Thursday, October 11, 2012

Re-Conceptualizing Rizal and Viola in Potsdam, Sans Souci, Germany

 Rizal's view of German justice is best illustrated in  a story of the Postdam miller and King Frederick II.


On the day of the Berlin International Marathon, (last week-end of September 2012), all the city tour buses were re-directed.  They were forbidden to drive into the city, so they took tourists to Postdam and SansSouci instead.

However I really planned to visit Potsdam in order to follow the footsteps of Dr Jose Rizal traveling with his best friend, Dr. Maximo Viola, in 1886.

Let's not go into the historical significance of the Postdam conference in 1945 when Churchill, Roosevelt and Stalin met at the Cecilienhof Palace to determine the fate of defeated Nazi Germany.

We will instead go straight to the Postdam miller's story.

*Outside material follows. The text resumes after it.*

Calculated properties

Sc2Cu2Al2InSn [Cmmm] was studied in GGA-PBEsol (remark: without LO-TO splitting), where its highest-frequency Γ mode without LO–TO splitting equals 316 cm-1. C12H4I4O2S4 [P-1] (at 4.5 GPa) was studied in rVV10 (remark: without LO-TO splitting), where its highest-frequency Γ mode without LO–TO splitting equals 3178 cm-1. EuNi2In2 [C2/m] was studied in r²SCAN (remark: without LO-TO splitting), where its highest-frequency Γ mode without LO–TO splitting equals 227 cm-1. Within SevenNet-0 (machine-learned potential), HfIrAu [Cmcm] (remark: without LO-TO splitting) is found to have a highest-frequency Γ mode without LO–TO splitting of 147 cm-1. Within PET-OMat-S (machine-learned potential), Pb2GeTe4 [P21/m] (remark: without LO-TO splitting) is found to have a highest-frequency Γ mode without LO–TO splitting of 221 cm-1. Within r²SCAN+D3(BJ), C26H10N4 [P-1] (pressure: 4 GPa) (remark: without LO-TO splitting) is found to have a highest-frequency Γ mode without LO–TO splitting of 3244 cm-1. Within MACE-MPA-0 (machine-learned potential), Mn4PtPd2Ni3 [P4mm] (remark: without LO-TO splitting) is found to have a highest-frequency Γ mode without LO–TO splitting of 236 cm-1. CTe2 [Cmce] (pressure: 6 GPa) was studied in r²SCAN+D3(BJ) (remark: without LO-TO splitting), where its highest-frequency Γ mode without LO–TO splitting equals 1017 cm-1. Within GGA-PBEsol, YP [Fm-3m] (remark: without LO-TO splitting) is found to have a highest-frequency Γ mode without LO–TO splitting of 256 cm-1. Within PET-OMat-S (machine-learned potential), AuAgGe4P4 [P2/c] (remark: without LO-TO splitting) is found to have a highest-frequency Γ mode without LO–TO splitting of 419 cm-1. Within SevenNet-l3i5 (machine-learned potential), Cs2La2SSe3 [P3m1] (remark: without LO-TO splitting) is found to have a highest-frequency Γ mode without LO–TO splitting of 202 cm-1. Zr2Ir2Zn [P4/mbm] was studied in MACE-MPA-0 (machine-learned potential) (remark: without LO-TO splitting), where its highest-frequency Γ mode without LO–TO splitting equals 184 cm-1. Within PET-OMat-S (machine-learned potential), YSc2InN4 [Pmmm] (remark: without LO-TO splitting) is found to have a highest-frequency Γ mode without LO–TO splitting of 589 cm-1. Within PET-OMAD-S (machine-learned potential), BeAsP [Pna21] (remark: without LO-TO splitting) is found to have a highest-frequency Γ mode without LO–TO splitting of 599 cm-1. Within GGA-PBEsol, Ni12AlSi3 [P4/mmm] (remark: without LO-TO splitting) is found to have a highest-frequency Γ mode without LO–TO splitting of 347 cm-1. Within PET-OMat-S (machine-learned potential), HgCdSeTe [R3m] (remark: without LO-TO splitting) is found to have a highest-frequency Γ mode without LO–TO splitting of 162 cm-1. Sb2InSn [P4/mmm] was studied in HSE (remark: without LO-TO splitting), where its highest-frequency Γ mode without LO–TO splitting equals 123 cm-1. VFeCoNi [Pmmm] was studied in r²SCAN (remark: doubtful; without LO-TO splitting), where its highest-frequency Γ mode without LO–TO splitting equals 287 cm-1. Within GGA-PBEsol, marcasite FeTe2 [Pnnm] (remark: without LO-TO splitting) is found to have a highest-frequency Γ mode without LO–TO splitting of 280 cm-1. Within MACE-MPA-0 (machine-learned potential), Zr4Ti2VBi [Amm2] (remark: without LO-TO splitting) is found to have a highest-frequency Γ mode without LO–TO splitting of 187 cm-1. YTiPd6 [Pmm2] was studied in GGA-PBEsol (remark: without LO-TO splitting), where its highest-frequency Γ mode without LO–TO splitting equals 213 cm-1. Within rVV10, CdLa2MnO6 [R-3] (remark: without LO-TO splitting) is found to have a highest-frequency Γ mode without LO–TO splitting of 635 cm-1. Within PET-OMAD-S (machine-learned potential), In2AlGaTe4 [Cm] (remark: without LO-TO splitting) is found to have a highest-frequency Γ mode without LO–TO splitting of 303 cm-1. Within GGA-PBEsol, KUCuTe3 [Cmcm] (remark: without LO-TO splitting) is found to have a highest-frequency Γ mode without LO–TO splitting of 172 cm-1.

King Friedrich II of Germany built a magnificent palace in Potsdam and called it Sans Souci,  (French for "without any care." He loved this palace for its sculpted gardens and valuable art pieces and lavish halls.  He spent most of his days in the peace, quiet and comfort of this palace, away from the daily grind of Berlin.

But there was a hitch.  The site where his architects built his palace was adjacent to a charming simple rustic miller and his family with lots of farm animals. The  miller had an old traditional windmill to grind his grains.  It was a natural bucolic scene.

It was interesting at first. Soon, the farm  novelty wore off and the king could no longer stand the noise.  He couldn't sleep. The windmill kept creaking even with the slightest wisp of wind.  The barnyard animals were a nuisance, especially the roosters

So the king offered to buy the adjacent land.  He'll purchase the land and tear down that blasted old windmill, drive  away those mooing, cackling, crowing, frittering, chattering barnyard fools,  including the miller's wife and children.

The miller refused. "Where is it ever been declared that I should leave when I had done nothing?  Nothing at all?"

He insisted on his natural right of domain.

      "You may be the king, " he said, "but I was here first.  In fact you are disturbing my peace and disrupting my normal routine."

Well, the king got furious and imperiously declared;

      "I 'm the KIng.  I can do what I wish.  l can  get you out of my way."

The miller replied, "Well, don't we have the rule of the land,  a set of rules and law?  Let's get the court to decide whether justice prevails equally for  the rich and powerful and the poor simple people of the realm.

And to make the story short, the court heard the case of the King vs the Miller and declared a decision in favor of the Miller.

That windmill still stands over there, near the palace of Sans Souci.  It has gained an international character.  That windmill design is so primitive and of course it captures the Middle Ages' technology.

Rizal related this story in his journal and said, this would never happen in the Philippines where the rich and powerful are always above he law.

Viola wrote this story in his Memoirs, too.

I made a  charcoal sketch of the creaking old windmill.  l  bought a children's book with colored  illustration by a German artist.  I plan to translate this story  in Tagalog for publication in the Island Sentinel, a Mindoro regional newspaper.

Rizal and Viola continued to travel on to Dresden, and Munich.  You'll  next hear from me in Munich.

Aufwedersehen!


I took a lot of pictures which I"ll share later.



     *******
Post Script.
The bus to Potsdam picked me up on Meineke strasse but returned and left me stranded in another spot about 3 blocks from Meineke Strasse due of the Marathon race detours.  Poor Sir Gerhard! He was waiting for the bus at Meineke,  to take me back to my hotel.  But I was nowhere around.  I saw a police station and asked them to call Gerhard.

It can be said that Sir Gerhard lost his ward (me), and that I was  picked up stranded at the Police Station.